**DESCRIPTION OF THE TASK:**
Report each line of the data that includes the word "polarized".

**Records contained in a dataset:**

▽

Relaxed structures: IrSF

In IrSF, one S atom in 16 was replaced by Se, Sb or I. All runs used one cell of 48 atoms, in which the atoms and the lattice relaxed.

IrSF (R3m), relaxed in r2SCAN+D3(BJ):
{"group": "R3m", "cell": {"a": 3.342, "c": 14.705}, "sites": [["F", "3a", 0, 0, 0.7486], ["Ir", "3a", 0, 0, 0.0008], ["S", "3a", 0, 0, 0.257]]}

IrSF (R3m), relaxed in rVV10:
{"group": "R3m", "cell": {"a": 3.405, "c": 14.7}, "sites": [["F", "3a", 0, 0, 0.7504], ["Ir", "3a", 0, 0, 0.0004], ["S", "3a", 0, 0, 0.2556]]}

IrSF (R3m), relaxed in r2SCAN+rVV10:
{"group": "R3m", "cell": {"a": 3.341, "c": 14.652}, "sites": [["F", "3a", 0, 0, 0.2511], ["Ir", "3a", 0, 0, 0.9991], ["S", "3a", 0, 0, 0.7434]]}

Se substituting for S in IrSF (R3m), 1 in 16, relaxed in r2SCAN+D3(BJ):
{"group": "R3m", "cell": {"a": 13.397, "c": 14.733}, "sites": [["F", "3a", 0, 0, 0.4984], ["F", "9b", 0.0031, 0.5015, 0.5], ["F", "9b", 0.0831, 0.1663, 0.1638], ["F", "9b", 0.1664, 0.0832, 0.8323], ["F", "18c", 0.0004, 0.2504, 0.4983], ["Ir", "3a", 0, 0, 0.7507], ["Ir", "9b", 0.0001, 0.5, 0.7509], ["Ir", "9b", 0.0833, 0.1667, 0.4177], ["Ir", "9b", 0.17, 0.085, 0.0841], ["Ir", "18c", 0.084, 0.4168, 0.4179], ["S", "9b", 0.0001, 0.5, 0.0074], ["S", "9b", 0.0833, 0.1666, 0.6741], ["S", "9b", 0.1666, 0.0833, 0.3409], ["S", "18c", 0.0823, 0.4152, 0.6742], ["Se", "3a", 0, 0, 0.9971]]}

Se substituting for S in IrSF (R3m), 1 in 16, relaxed in rVV10:
{"group": "R3m", "cell": {"a": 13.65, "c": 14.71}, "sites": [["F", "3a", 0, 0, 0.5], ["F", "9b", 0.0038, 0.5019, 0.5021], ["F", "9b", 0.0832, 0.1664, 0.1656], ["F", "9b", 0.166, 0.083, 0.8342], ["F", "18c", 0.0005, 0.2503, 0.5001], ["Ir", "3a", 0, 0, 0.7499], ["Ir", "9b", 0.0833, 0.1666, 0.417], ["Ir", "9b", 0.1667, 0.3334, 0.0839], ["Ir", "9b", 0.1703, 0.0852, 0.0839], ["Ir", "18c", 0.0841, 0.4169, 0.4175], ["S", "9b", 0.0001, 0.5, 0.0058], ["S", "9b", 0.0834, 0.1667, 0.6725], ["S", "9b", 0.1667, 0.0834, 0.3392], ["S", "18c", 0.0822, 0.4151, 0.673], ["Se", "3a", 0, 0, 0.9955]]}

Se substituting for S in IrSF (R3m), 1 in 16, relaxed in r2SCAN+rVV10:
{"group": "R3m", "cell": {"a": 13.393, "c": 14.68}, "sites": [["F", "3a", 0, 0, 0.4985], ["F", "9b", 0.0031, 0.5016, 0.5004], ["F", "9b", 0.0833, 0.1665, 0.1642], ["F", "9b", 0.1663, 0.0831, 0.8327], ["F", "18c", 0.0004, 0.2502, 0.4986], ["Ir", "3a", 0, 0, 0.7508], ["Ir", "9b", 0.0833, 0.1666, 0.4175], ["Ir", "9b", 0.1667, 0.3333, 0.0843], ["Ir", "9b", 0.17, 0.085, 0.0843], ["Ir", "18c", 0.084, 0.4168, 0.418], ["S", "9b", 0.0001, 0.5, 0.0069], ["S", "9b", 0.0833, 0.1666, 0.6738], ["S", "9b", 0.1667, 0.0833, 0.3403], ["S", "18c", 0.0823, 0.4152, 0.6739], ["Se", "3a", 0, 0, 0.9969]]}

Sb substituting for S in IrSF (R3m), 1 in 16, relaxed in r2SCAN+D3(BJ):
{"group": "R3m", "cell": {"a": 13.462, "c": 14.646}, "sites": [["F", "3a", 0, 0, 0.4982], ["F", "9b", 0.0255, 0.5128, 0.5046], ["F", "9b", 0.0821, 0.1642, 0.1619], ["F", "9b", 0.1737, 0.0869, 0.8336], ["F", "18c", 0.0023, 0.251, 0.4979], ["Ir", "3a", 0, 0, 0.7535], ["Ir", "9b", 0.0831, 0.1661, 0.4171], ["Ir", "9b", 0.1667, 0.3334, 0.0847], ["Ir", "9b", 0.1682, 0.0841, 0.0818], ["Ir", "18c", 0.085, 0.4172, 0.4188], ["S", "9b", 0.0009, 0.5005, 0.0069], ["S", "9b", 0.0829, 0.1657, 0.6762], ["S", "9b", 0.1673, 0.0837, 0.3409], ["S", "18c", 0.0825, 0.4141, 0.6758], ["Sb", "3a", 0, 0, 0.9728]]}

Sb substituting for S in IrSF (R3m), 1 in 16, relaxed in rVV10:
{"group": "R3m", "cell": {"a": 13.718, "c": 14.645}, "sites": [["F", "3a", 0, 0, 0.4998], ["F", "9b", 0.028, 0.514, 0.5067], ["F", "9b", 0.0819, 0.1639, 0.1642], ["F", "9b", 0.1725, 0.0862, 0.8346], ["F", "18c", 0.0031, 0.2518, 0.4996], ["Ir", "3a", 0, 0, 0.7503], ["Ir", "9b", 0.0831, 0.1663, 0.4166], ["Ir", "9b", 0.1668, 0.3335, 0.0849], ["Ir", "9b", 0.1684, 0.0842, 0.0822], ["Ir", "18c", 0.0853, 0.4176, 0.4181], ["S", "9b", 0.0009, 0.5004, 0.0053], ["S", "9b", 0.0833, 0.1665, 0.6734], ["S", "9b", 0.1675, 0.0838, 0.3399], ["S", "18c", 0.0828, 0.4143, 0.6752], ["Sb", "3a", 0, 0, 0.9708]]}

Sb substituting for S in IrSF (R3m), 1 in 16, relaxed in r2SCAN+rVV10:
{"group": "R3m", "cell": {"a": 13.461, "c": 14.587}, "sites": [["F", "3a", 0, 0, 0.4984], ["F", "9b", 0.0256, 0.5128, 0.5049], ["F", "9b", 0.0822, 0.1643, 0.1623], ["F", "9b", 0.1741, 0.087, 0.8339], ["F", "18c", 0.0024, 0.251, 0.4981], ["Ir", "3a", 0, 0, 0.7537], ["Ir", "9b", 0.0831, 0.1661, 0.417], ["Ir", "9b", 0.1667, 0.3334, 0.0847], ["Ir", "9b", 0.1683, 0.0841, 0.082], ["Ir", "18c", 0.085, 0.4172, 0.4189], ["S", "9b", 0.0009, 0.5005, 0.0065], ["S", "9b", 0.0828, 0.1657, 0.6758], ["S", "9b", 0.1673, 0.0837, 0.3404], ["S", "18c", 0.0826, 0.4142, 0.6755], ["Sb", "3a", 0, 0, 0.9726]]}

I substituting for S in IrSF (R3m), 1 in 16, spin-polarized, relaxed in r2SCAN+D3(BJ):
{"group": "R3m", "cell": {"a": 13.448, "c": 14.841}, "sites": [["F", "3a", 0, 0, 0.4973], ["F", "9b", 0.0061, 0.5031, 0.5013], ["F", "9b", 0.0835, 0.167, 0.1627], ["F", "9b", 0.1661, 0.083, 0.8317], ["F", "18c", 0.0012, 0.2507, 0.4974], ["I", "3a", 0, 0, 0.9839], ["Ir", "3a", 0, 0, 0.7487], ["Ir", "9b", 0.0833, 0.1666, 0.4175], ["Ir", "9b", 0.1669, 0.3338, 0.0849], ["Ir", "9b", 0.1737, 0.0869, 0.0856], ["Ir", "18c", 0.0851, 0.4169, 0.4181], ["S", "9b", 0.0005, 0.5002, 0.0077], ["S", "9b", 0.0837, 0.1673, 0.6744], ["S", "9b", 0.1666, 0.0833, 0.3416], ["S", "18c", 0.0808, 0.4135, 0.6762]]}

I substituting for S in IrSF (R3m), 1 in 16, spin-polarized, relaxed in rVV10:
{"group": "R3m", "cell": {"a": 13.711, "c": 14.774}, "sites": [["F", "3a", 0, 0, 0.499], ["F", "9b", 0.005, 0.5025, 0.5036], ["F", "9b", 0.0836, 0.1672, 0.1649], ["F", "9b", 0.1663, 0.0831, 0.8335], ["F", "18c", 0.0015, 0.2509, 0.4993], ["I", "3a", 0, 0, 0.9836], ["Ir", "3a", 0, 0, 0.747], ["Ir", "9b", 0.0833, 0.1666, 0.4169], ["Ir", "9b", 0.167, 0.3339, 0.0848], ["Ir", "9b", 0.1748, 0.0874, 0.086], ["Ir", "18c", 0.0853, 0.417, 0.4174], ["S", "9b", 0.0006, 0.5003, 0.0059], ["S", "9b", 0.0838, 0.1677, 0.6723], ["S", "9b", 0.1667, 0.0833, 0.3401], ["S", "18c", 0.0807, 0.4135, 0.6748]]}

I substituting for S in IrSF (R3m), 1 in 16, spin-polarized, relaxed in r2SCAN+rVV10:
{"group": "R3m", "cell": {"a": 13.446, "c": 14.779}, "sites": [["F", "3a", 0, 0, 0.4975], ["F", "9b", 0.0063, 0.5032, 0.5017], ["F", "9b", 0.0835, 0.1671, 0.1632], ["F", "9b", 0.1662, 0.0831, 0.8319], ["F", "18c", 0.0013, 0.2507, 0.4978], ["I", "3a", 0, 0, 0.9838], ["Ir", "3a", 0, 0, 0.7486], ["Ir", "9b", 0.0833, 0.1666, 0.4174], ["Ir", "9b", 0.1669, 0.3338, 0.085], ["Ir", "9b", 0.1738, 0.0869, 0.0859], ["Ir", "18c", 0.0851, 0.417, 0.4181], ["S", "9b", 0.0005, 0.5002, 0.0072], ["S", "9b", 0.0837, 0.1674, 0.6739], ["S", "9b", "1/6", "1/12", 0.3412], ["S", "18c", 0.0809, 0.4135, 0.6758]]}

△

**SOLVED EXERCISE:**
I substituting for S in IrSF (R3m), 1 in 16, spin-polarized, relaxed in r2SCAN+D3(BJ):
I substituting for S in IrSF (R3m), 1 in 16, spin-polarized, relaxed in rVV10:
I substituting for S in IrSF (R3m), 1 in 16, spin-polarized, relaxed in r2SCAN+rVV10:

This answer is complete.